How to register a local git package in Bower?

user391986 picture user391986 · Oct 29, 2012 · Viewed 40.5k times · Source

How can I register a local git package in bower?

My current component.json is as follows

{
  "name": "myproject",
  "version": "1.0.0",
  "dependencies": {
    "jquery": "1.8.0",
    "twitter/bootstrap": "2.1.1"
  }
}

However I also would like to add a package I have created at C:/mypackage which is a git repository with versions tagged. When I do bower install --save C:/mypackage it properly adds it to project but it doesn't add it to my component.json.

I am trying bower register mypackage C:/mypackage but it keeps giving me

bower error Incorrect format

What am I doing wrong?

Answer

el2iot2 picture el2iot2 · Jan 28, 2013

Option 1: Public Bower registration

Bower is built mostly to share public (client-side) code in a "non-opinionated" manner. The primary use case, then, is to have a publicly accessible repository (on GitHub) that is registerd with a name and git repository url. I just did this myself:

bower register linksoup git://github.com/automatonic/linksoup

This is just telling the bower server that when you install linksoup to go and grab the code at the git://github.com/automatonic/linksoup repository, and put it in the local project's component directory.

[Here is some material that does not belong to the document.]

DFT results

According to DFT-r2SCAN, SrTiO3 [P6_3/mmc] has a Ti–O nearest-neighbor distance of 1.90 Å and a Sr–O nearest-neighbor distance of 2.64 Å.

If this is what you want to do, then just set up a repository on github/etc., push your code there, and then register with the resulting repository info.

Option 2: Private dependency

There are many reasons not to post your code at a publicly accessible repository. It may not be open source, etc. if your mypackage code is not meant to be public, then you should probably not be registering it on the public bower server... Further, even if you could register a local directory, it would only work on your machine...which defeats the purpose of sharing the code via bower.

If you just want to have bower manage a local, private dependency, then I am going to riff off of blockhead's solution:

{
  "name": "myproject",
  "version": "1.0.0",
  "dependencies": {
    "jquery": "1.8.0",
    "twitter/bootstrap": "2.1.1",
    "mypackage": "file:///path/to/mypackage/.git"
  }
}

This is just saying that myproject needs mypackage, and to use git clone to retrieve it. My guess is that this can use anything git can understand (including local repositories). But you should note that this may run into problems for anyone else working on this code that cannot access your local path.

Best Guess

It looks to me as if you may have assumed that bower register was a local operation (telling bower how to find a dependency via some sort of local registry). As far as I can tell, this is only a remote and public registration, which is why this is unsupported.

You may also be looking for a way to do something like a link operation with npm. That is, work on a dependency module without always having your dev cycle include a publish.

A little detail about how many people are involved and what you were trying to accomplish would facilitate a more targeted answer.